— Text passage —
Underlying operating profit in the period at £14.5m (2016: £15.2m) was 3.9% lower than the prior year, and represents a return on sales of 14.9% (2016: 16.4%). Again, progressive implementation of selling price increases and cost reduction measures to mitigate post EU Referendum material cost and other inflation, combined with the lower revenues from our higher margin export business, meant that margins were lower than prior year.

 

Commercial and Infrastructure Systems - Europe

Revenue in our Commercial and Infrastructure Systems - Europe segment at £37.4m (2016: £31.5m) represented 15% of overall Group revenue for the six months ended 30 June 2017 (2016: 14%). This represented growth of 18.9% against the prior year, and 8.6% on a constant currency basis. This segment relates predominantly to our French operations, although it also includes Effast, our Italian pressure pipe business.

 

There have been some encouraging signs of recovery in the French market, and this has helped drive demand, particularly in the utilities sector where potable water, irrigation and gas pipes have all shown reasonable growth. The market however remains very price competitive, with distributors continuing to compete heavily with each other. Underlying operating profits improved to £1.5m (2016: £1.0m) representing an improved margin of 3.9% (2016: 3.4%) with improved volumes driving this performance.

 

Board and Management Changes

 

On 24th May 2017, the Group announced that David Hall, Chief Executive Officer, is to retire on 2nd October 2017, and is to be succeeded by Martin Payne, currently Chief Financial Officer. It further announced that Glen Sabin, currently Managing Director Polypipe Plumbing and Heating Division, would be appointed to the Board as Chief Operating Officer, also on 2nd October 2017. The handover process is progressing well, as is the process to find a new Chief Financial Officer. Further announcements will be made in due course.

— Task goal —
According to the half-year results text, who is to succeed David Hall as Chief Executive Officer?

— Exercise data —
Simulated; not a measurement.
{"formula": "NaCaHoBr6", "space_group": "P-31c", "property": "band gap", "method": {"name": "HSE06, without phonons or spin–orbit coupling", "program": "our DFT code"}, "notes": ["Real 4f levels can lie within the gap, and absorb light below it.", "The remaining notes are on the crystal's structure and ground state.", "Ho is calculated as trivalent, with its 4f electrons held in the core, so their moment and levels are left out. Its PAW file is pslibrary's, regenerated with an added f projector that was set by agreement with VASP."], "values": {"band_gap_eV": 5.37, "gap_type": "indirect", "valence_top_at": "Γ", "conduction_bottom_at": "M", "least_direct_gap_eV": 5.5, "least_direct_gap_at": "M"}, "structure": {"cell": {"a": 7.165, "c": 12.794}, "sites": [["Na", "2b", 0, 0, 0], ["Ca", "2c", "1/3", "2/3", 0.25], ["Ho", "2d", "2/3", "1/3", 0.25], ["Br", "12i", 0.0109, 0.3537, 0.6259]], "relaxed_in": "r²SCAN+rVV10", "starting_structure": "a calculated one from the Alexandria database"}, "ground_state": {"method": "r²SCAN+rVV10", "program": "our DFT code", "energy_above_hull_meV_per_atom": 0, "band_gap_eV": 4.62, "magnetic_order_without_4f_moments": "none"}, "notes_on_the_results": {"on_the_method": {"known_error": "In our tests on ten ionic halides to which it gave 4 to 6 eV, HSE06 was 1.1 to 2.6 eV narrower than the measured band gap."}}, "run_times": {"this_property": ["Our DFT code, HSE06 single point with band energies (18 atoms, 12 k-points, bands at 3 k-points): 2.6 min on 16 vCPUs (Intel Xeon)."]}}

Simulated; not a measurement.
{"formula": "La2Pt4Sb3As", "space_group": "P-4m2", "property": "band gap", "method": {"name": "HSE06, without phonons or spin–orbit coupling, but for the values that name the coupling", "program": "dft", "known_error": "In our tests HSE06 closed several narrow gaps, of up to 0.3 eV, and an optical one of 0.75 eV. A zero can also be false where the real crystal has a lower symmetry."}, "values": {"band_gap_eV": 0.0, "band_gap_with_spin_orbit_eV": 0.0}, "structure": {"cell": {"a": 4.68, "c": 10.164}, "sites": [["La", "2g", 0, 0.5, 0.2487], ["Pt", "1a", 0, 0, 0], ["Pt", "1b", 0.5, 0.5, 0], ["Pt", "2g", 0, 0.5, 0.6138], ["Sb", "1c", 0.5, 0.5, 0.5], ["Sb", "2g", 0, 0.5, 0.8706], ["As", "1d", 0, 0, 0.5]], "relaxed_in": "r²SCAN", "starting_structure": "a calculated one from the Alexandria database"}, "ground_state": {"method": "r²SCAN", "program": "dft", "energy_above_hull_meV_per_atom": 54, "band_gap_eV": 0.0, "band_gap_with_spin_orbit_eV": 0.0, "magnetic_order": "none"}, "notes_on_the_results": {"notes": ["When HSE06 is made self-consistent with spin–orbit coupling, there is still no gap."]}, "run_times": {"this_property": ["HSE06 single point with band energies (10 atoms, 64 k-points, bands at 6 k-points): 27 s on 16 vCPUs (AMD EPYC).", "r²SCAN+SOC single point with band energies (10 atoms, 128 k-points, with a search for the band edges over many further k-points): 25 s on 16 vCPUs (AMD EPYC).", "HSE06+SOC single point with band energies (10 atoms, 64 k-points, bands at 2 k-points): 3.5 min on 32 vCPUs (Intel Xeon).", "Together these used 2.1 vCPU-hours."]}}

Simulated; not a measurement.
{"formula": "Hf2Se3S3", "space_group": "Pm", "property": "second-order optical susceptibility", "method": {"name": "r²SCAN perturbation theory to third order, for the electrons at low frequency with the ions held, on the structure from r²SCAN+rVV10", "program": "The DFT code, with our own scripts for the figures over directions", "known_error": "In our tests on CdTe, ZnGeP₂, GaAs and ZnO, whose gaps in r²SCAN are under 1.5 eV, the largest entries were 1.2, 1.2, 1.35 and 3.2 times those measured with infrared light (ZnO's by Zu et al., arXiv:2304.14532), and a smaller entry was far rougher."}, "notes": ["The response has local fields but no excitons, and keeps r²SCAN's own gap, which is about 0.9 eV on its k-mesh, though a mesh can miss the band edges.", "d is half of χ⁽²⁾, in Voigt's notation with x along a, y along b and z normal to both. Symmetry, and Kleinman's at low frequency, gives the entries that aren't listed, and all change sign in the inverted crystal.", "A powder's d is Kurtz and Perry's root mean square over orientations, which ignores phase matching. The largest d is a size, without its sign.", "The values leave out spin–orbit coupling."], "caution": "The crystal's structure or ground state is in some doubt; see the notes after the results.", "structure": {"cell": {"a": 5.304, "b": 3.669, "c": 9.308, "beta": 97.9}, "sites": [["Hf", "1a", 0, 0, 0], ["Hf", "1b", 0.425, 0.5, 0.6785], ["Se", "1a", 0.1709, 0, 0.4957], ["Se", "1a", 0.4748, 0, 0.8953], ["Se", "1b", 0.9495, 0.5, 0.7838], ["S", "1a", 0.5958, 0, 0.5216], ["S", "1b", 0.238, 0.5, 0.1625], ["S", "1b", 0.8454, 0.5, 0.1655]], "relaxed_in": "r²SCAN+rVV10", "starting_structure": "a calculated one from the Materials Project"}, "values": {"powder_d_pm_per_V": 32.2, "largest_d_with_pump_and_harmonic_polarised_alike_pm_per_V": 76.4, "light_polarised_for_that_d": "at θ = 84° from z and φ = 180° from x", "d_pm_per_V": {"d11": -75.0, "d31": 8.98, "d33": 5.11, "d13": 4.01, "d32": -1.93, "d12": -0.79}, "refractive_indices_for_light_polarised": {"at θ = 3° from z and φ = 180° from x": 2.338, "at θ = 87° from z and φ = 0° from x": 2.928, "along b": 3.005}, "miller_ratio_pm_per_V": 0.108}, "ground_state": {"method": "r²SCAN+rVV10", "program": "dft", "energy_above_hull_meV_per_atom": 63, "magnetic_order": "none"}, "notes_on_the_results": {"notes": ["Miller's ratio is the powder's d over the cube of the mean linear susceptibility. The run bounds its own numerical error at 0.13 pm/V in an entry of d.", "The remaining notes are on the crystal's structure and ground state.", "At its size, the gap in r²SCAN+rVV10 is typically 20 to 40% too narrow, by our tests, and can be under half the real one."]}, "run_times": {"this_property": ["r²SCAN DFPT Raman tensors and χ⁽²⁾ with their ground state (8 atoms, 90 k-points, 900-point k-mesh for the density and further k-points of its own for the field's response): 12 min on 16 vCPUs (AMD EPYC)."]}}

...

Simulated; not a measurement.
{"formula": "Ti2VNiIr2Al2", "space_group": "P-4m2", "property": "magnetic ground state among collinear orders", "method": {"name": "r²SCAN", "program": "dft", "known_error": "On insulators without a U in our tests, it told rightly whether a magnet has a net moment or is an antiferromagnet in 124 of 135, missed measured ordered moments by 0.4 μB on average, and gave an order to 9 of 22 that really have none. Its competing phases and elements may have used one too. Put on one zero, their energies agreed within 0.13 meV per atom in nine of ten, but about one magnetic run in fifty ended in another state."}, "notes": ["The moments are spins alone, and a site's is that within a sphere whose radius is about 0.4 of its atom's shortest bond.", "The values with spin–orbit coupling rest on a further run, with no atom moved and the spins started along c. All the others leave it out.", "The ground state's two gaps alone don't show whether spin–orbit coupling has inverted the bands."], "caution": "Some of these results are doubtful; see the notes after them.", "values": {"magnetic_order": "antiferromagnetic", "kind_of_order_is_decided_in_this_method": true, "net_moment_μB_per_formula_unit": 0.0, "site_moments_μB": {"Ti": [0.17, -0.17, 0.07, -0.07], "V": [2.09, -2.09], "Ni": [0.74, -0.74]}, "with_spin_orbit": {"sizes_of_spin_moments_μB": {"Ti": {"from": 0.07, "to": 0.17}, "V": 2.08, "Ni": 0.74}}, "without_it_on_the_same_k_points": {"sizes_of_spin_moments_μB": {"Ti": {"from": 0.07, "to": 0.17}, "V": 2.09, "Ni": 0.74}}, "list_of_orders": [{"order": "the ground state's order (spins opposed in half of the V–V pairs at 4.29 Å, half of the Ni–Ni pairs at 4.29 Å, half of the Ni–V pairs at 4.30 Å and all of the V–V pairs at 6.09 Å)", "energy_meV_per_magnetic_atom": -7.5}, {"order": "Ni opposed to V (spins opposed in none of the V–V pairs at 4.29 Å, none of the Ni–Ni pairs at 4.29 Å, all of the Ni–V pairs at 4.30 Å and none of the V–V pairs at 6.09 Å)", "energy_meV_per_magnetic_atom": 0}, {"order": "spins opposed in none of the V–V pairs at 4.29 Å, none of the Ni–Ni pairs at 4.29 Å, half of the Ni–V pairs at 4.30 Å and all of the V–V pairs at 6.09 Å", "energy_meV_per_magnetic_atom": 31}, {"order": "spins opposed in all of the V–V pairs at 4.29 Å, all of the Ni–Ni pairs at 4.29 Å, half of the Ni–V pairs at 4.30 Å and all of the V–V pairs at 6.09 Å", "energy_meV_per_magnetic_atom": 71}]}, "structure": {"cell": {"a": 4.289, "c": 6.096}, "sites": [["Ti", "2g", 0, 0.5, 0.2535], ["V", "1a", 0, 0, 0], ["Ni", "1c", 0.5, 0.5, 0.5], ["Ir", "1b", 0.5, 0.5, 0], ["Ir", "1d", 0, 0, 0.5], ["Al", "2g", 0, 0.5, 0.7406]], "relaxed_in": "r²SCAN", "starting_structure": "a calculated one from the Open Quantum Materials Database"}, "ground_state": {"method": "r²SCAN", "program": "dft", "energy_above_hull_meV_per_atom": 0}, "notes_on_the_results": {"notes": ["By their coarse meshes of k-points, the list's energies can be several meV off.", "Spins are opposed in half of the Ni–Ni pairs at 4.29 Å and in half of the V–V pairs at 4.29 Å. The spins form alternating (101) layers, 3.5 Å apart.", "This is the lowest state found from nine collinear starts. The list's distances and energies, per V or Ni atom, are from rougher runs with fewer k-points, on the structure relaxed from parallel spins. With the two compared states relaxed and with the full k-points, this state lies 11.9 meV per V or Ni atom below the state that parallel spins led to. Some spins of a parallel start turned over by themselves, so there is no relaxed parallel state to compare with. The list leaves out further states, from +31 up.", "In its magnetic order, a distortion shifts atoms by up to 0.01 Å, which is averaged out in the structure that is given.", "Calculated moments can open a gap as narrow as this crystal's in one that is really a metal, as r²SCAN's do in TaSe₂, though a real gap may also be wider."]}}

==

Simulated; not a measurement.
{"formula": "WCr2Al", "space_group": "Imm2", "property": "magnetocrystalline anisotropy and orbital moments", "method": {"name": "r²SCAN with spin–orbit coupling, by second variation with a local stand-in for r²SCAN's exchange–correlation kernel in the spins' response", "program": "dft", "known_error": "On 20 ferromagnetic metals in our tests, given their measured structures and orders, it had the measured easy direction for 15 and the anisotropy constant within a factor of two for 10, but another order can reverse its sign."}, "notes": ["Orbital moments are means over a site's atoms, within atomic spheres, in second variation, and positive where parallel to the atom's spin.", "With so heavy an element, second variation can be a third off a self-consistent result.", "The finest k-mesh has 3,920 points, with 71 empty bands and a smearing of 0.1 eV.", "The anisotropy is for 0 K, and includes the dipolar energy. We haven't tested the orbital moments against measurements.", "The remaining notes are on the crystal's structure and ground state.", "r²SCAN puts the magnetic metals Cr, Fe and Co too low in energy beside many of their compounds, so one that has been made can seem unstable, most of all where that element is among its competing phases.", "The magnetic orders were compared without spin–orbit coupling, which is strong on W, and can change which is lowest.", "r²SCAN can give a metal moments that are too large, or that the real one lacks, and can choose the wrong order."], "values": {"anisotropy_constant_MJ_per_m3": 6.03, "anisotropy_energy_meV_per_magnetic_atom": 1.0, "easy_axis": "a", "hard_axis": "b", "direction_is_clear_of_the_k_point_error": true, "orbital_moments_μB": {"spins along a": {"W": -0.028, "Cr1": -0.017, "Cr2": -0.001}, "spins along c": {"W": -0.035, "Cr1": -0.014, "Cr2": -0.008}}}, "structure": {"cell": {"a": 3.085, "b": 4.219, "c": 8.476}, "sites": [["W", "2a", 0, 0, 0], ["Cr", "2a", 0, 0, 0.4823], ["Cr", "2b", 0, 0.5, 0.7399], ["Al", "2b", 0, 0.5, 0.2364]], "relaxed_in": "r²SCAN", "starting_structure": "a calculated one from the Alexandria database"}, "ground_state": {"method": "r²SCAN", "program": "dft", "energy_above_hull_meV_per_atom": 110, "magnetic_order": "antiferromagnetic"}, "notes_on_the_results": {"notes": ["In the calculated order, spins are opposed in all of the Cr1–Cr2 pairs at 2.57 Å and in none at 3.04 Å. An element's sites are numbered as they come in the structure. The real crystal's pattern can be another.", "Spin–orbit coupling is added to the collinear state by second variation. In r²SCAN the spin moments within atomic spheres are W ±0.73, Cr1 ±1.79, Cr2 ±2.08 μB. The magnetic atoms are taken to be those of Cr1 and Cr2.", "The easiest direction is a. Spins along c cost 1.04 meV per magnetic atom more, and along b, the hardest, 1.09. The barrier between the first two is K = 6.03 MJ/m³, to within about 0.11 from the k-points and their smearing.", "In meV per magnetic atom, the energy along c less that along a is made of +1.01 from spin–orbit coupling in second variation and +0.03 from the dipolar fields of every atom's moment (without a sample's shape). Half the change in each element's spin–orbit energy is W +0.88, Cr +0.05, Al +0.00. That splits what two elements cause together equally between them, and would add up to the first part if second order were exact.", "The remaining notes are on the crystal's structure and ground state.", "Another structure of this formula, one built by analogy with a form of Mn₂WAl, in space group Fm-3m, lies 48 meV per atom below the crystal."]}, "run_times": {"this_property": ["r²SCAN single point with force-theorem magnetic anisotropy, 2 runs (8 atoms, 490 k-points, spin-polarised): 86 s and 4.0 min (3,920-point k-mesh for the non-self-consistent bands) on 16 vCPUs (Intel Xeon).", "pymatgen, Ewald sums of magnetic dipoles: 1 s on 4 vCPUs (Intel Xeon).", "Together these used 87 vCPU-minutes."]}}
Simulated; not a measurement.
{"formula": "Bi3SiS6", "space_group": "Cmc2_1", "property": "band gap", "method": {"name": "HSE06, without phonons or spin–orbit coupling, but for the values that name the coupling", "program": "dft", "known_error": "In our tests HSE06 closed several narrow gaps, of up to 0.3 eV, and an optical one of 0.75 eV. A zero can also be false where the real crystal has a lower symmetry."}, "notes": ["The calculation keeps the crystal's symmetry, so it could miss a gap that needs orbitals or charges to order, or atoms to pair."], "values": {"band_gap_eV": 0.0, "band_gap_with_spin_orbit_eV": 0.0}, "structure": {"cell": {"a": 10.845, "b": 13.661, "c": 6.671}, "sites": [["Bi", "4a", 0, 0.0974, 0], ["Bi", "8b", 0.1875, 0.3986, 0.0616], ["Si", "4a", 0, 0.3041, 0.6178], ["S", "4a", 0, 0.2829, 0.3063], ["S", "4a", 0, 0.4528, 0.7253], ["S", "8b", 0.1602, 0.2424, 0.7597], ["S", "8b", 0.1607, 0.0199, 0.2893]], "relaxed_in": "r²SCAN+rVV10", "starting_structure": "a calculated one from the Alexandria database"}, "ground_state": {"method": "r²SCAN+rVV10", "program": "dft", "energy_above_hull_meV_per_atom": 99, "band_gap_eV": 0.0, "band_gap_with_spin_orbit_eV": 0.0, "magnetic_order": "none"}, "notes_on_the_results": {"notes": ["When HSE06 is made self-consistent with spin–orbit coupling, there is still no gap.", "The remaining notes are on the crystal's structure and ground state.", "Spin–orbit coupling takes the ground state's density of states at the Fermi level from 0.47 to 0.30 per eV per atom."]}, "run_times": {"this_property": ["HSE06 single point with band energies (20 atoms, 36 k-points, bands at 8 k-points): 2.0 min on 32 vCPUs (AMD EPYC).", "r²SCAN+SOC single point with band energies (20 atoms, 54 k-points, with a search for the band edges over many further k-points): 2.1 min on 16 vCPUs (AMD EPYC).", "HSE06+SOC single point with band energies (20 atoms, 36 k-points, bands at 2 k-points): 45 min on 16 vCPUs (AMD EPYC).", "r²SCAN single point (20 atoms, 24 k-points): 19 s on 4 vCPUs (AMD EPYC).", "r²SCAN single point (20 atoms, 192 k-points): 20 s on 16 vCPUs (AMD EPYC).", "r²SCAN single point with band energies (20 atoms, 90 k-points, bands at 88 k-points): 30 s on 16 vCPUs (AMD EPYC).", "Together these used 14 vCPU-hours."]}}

— Answer area —
Martin Payne, currently Chief Financial Officer.